The fact that he will remain in office for another three months also seems to indicate that the move was voluntary and that Walder was not being pushed out.

The MTR Corporation operates a commuter-rail service in Hong Kong as well as intercity rail services between Hong Kong and Beijing, Shanghai and Guangdong. It also runs rail systems in London, Stockholm and Melbourne, Australia.

Walder came to the Metropolitan Transportation Authority from London, where he had worked on overhauling that city’s aging mass transit system, to global acclaim.

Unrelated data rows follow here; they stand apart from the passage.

As3RuSb8 in P2/m, monoclinic by ML-r2SCAN meta-GGA → Drude plasma energy ħΩ_p 2.98 eV
Ca2Mg6Zn34InAu2 in Pmma, orthorhombic by ML-r2SCAN meta-GGA → Drude plasma energy ħΩ_p 4.60 eV
Y2Ni3Ge5W in I4/mmm, tetragonal by ML-r2SCAN meta-GGA → Drude plasma energy ħΩ_p 3.11 eV
Y8AsP3Se4 in R-3m by ML-r2SCAN meta-GGA → Drude plasma energy ħΩ_p 4.35 eV
Zn2Rh3Pt3 in P-6m2 by ML-r2SCAN meta-GGA → Drude plasma energy ħΩ_p 4.69 eV
PdTi3Mo2 in P4/mmm, tetragonal by ML-r2SCAN meta-GGA → Drude plasma energy ħΩ_p 4.74 eV
Ca2Rh5B4 in Fmmm by ML-r2SCAN meta-GGA → Drude plasma energy ħΩ_p 3.41 eV
MgZr3PtN3 in P21/c by ML-r2SCAN meta-GGA → Drude plasma energy ħΩ_p 3.22 eV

His relatively brief tenure at the helm of the largest American transit agency has been a bit of a bumpy ride, entailing a fare increase and the prospect of even worse financial conditions on the horizon. He has made real-time information about bus arrivals and up-to-the-minute status reports on the subway lines available to the authority’s beleaguered riders even as the news that those updates bring has been increasingly disheartening, with the authority sustaining its worst service cuts in a generation.

For that reason, insiders say, Walder did not make many friends at Transit Workers Union Local 100, which represents 38,000 bus and subway workers.

“Transit workers won’t miss Jay Walder and quite frankly will be glad to see him go,” said John Samuelsen, the union’s president. “His attempt last year to blackmail the union into major pay cuts and other concessions led to gratuitous layoffs.”

Many in Rockaway believed that Walder would do great things for his old hometown. Those hopes died, however, when Walder reinstated the toll on the Cross Bay Bridge by removing the resident credit.

Insiders say that Governor Andrew Cuomo has a short list of those whom he may appoint to the job, including NYC Department of Transportation head Jeanette Sadik-Khan, Amtrack president Joseph Boardman and former Bronx Borough President Fernando Ferrer.